There is now a third different instrument now show that there is the DMS life signature.

Using data from the James Webb Space Telescope (JWST), the astronomers, led by the University of Cambridge, have detected the chemical fingerprints of dimethyl sulfide (DMS) and/or dimethyl disulfide (DMDS), in the atmosphere of the exoplanet K2-18b, which orbits its star in the habitable zone.

On Earth, DMS and DMDS are only produced by life, primarily microbial life such as marine phytoplankton. While an unknown chemical process may be the source of these molecules in K2-18b’s atmosphere, the results are the strongest evidence yet that life may exist on a planet outside our solar system.

The observations have reached the ‘three-sigma’ level of statistical significance – meaning there is a 0.3% probability that they occurred by chance. To reach the accepted classification for scientific discovery, the observations would have to cross the five-sigma threshold, meaning there would be below a 0.00006% probability they occurred by chance.



The researchers need between 16 and 24 hours of follow-up observation time with JWST may help them reach the all-important five-sigma significance.

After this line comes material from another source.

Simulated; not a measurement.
{"formula": "Ba4InGe3", "space_group": "Pmm2", "property": "Bader charges", "method": {"name": "r²SCAN, with Bader's analysis of the density", "program": "our DFT code", "known_error": "In our tests on over 100 crystals, our DFT code's and VASP's mean charges of an element differed by 0.01 e in the median, and by about 0.3 e at most, in perchlorates, where our DFT code's match a calculation with all the electrons."}, "notes": ["Sites are numbered by element in the order of the structure's list, and are given only where an element's atoms differ by 0.05 e or more.", "A Bader charge is not an oxidation state: in a salt it's usually smaller, and in an alloy it also counts how the atoms share the space.", "Our own script averages the atoms' charges, and gives any maximum of the density on a bond between two like atoms of a non-metal or metalloid to those atoms.", "Electrons between the atoms, as in an electride, count as an atom's unless the density has a maximum there."], "caution": "The crystal's structure or ground state is in some doubt; see the notes after the results.", "structure": {"cell": {"a": 4.454, "b": 5.11, "c": 12.393}, "sites": [["Ba", "1a", 0, 0, 0], ["Ba", "1b", 0, 0.5, 0.4794], ["Ba", "1c", 0.5, 0, 0.2607], ["Ba", "1d", 0.5, 0.5, 0.7686], ["In", "1a", 0, 0, 0.6877], ["Ge", "1b", 0, 0.5, 0.1908], ["Ge", "1c", 0.5, 0, 0.5521], ["Ge", "1d", 0.5, 0.5, 0.0664]], "relaxed_in": "r²SCAN", "starting_structure": "a calculated one from the Alexandria database"}, "values": {"mean_charges_e": {"Ba": 1.15, "In": -0.86, "Ge": -1.25}, "charges_of_unlike_sites_e": {"Ba1": 1.16, "Ba2": 1.18, "Ba3": 1.17, "Ba4": 1.12, "Ge1": -1.16, "Ge2": -1.44, "Ge3": -1.15}, "mean_basin_volumes_Å3": {"Ba": 32.3, "In": 40.3, "Ge": 37.6}}, "ground_state": {"method": "r²SCAN", "program": "our DFT code", "energy_above_hull_meV_per_atom": 18, "magnetic_order": "ferromagnetic", "kind_of_order_is_decided_in_this_method": false}, "notes_on_the_results": {"notes": ["The remaining notes are on the crystal's structure and ground state.", "The magnetic order is undecided, since no order with opposed spins was tried. DFT often gives a metal weak moments that the real one lacks, so this one's may not be real."]}, "run_times": {"this_property": ["Our DFT code, r²SCAN single point with Bader charges, 2 runs (8 atoms, 324 k-points, spin-polarised): 58 to 65 s each on 16 vCPUs (AMD EPYC)."]}}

Earlier observations of K2-18b — which is 8.6 times as massive and 2.6 times as large as Earth, and lies 124 light years away in the constellation of Leo — identified methane and carbon dioxide in its atmosphere. This was the first time that carbon-based molecules were discovered in the atmosphere of an exoplanet in the habitable zone. Those results were consistent with predictions for a ‘Hycean’ planet: a habitable ocean-covered world underneath a hydrogen-rich atmosphere.

Astronomers analyze the light from its parent star as the planet transits, or passes in front of the star as seen from the Earth. As K2-18b transits, JWST can detect a drop in stellar brightness, and a tiny fraction of starlight passes through the planet’s atmosphere before reaching Earth. The light pass throuhg the planet’s atmosphere changes the stellar spectrum that astronomers can use to determine the constituent gases of the exoplanet’s atmosphere.

The earlier weaker detection of DMS was made using JWST’s NIRISS (Near-Infrared Imager and Slitless Spectrograph) and NIRSpec (Near-Infrared Spectrograph) instruments, which together cover the near-infrared (0.8-5 micron) range of wavelengths. The new, independent observation used JWST’s MIRI (Mid-Infrared Instrument) in the mid-infrared (6-12 micron) range.

Three instruments are detecting DMS.

The concentrations of DMS and DMDS in K2-18b’s atmosphere are far higher than on Earth, where they are generally below one part per billion by volume. On K2-18b, they are estimated to be thousands of times stronger – over ten parts per million.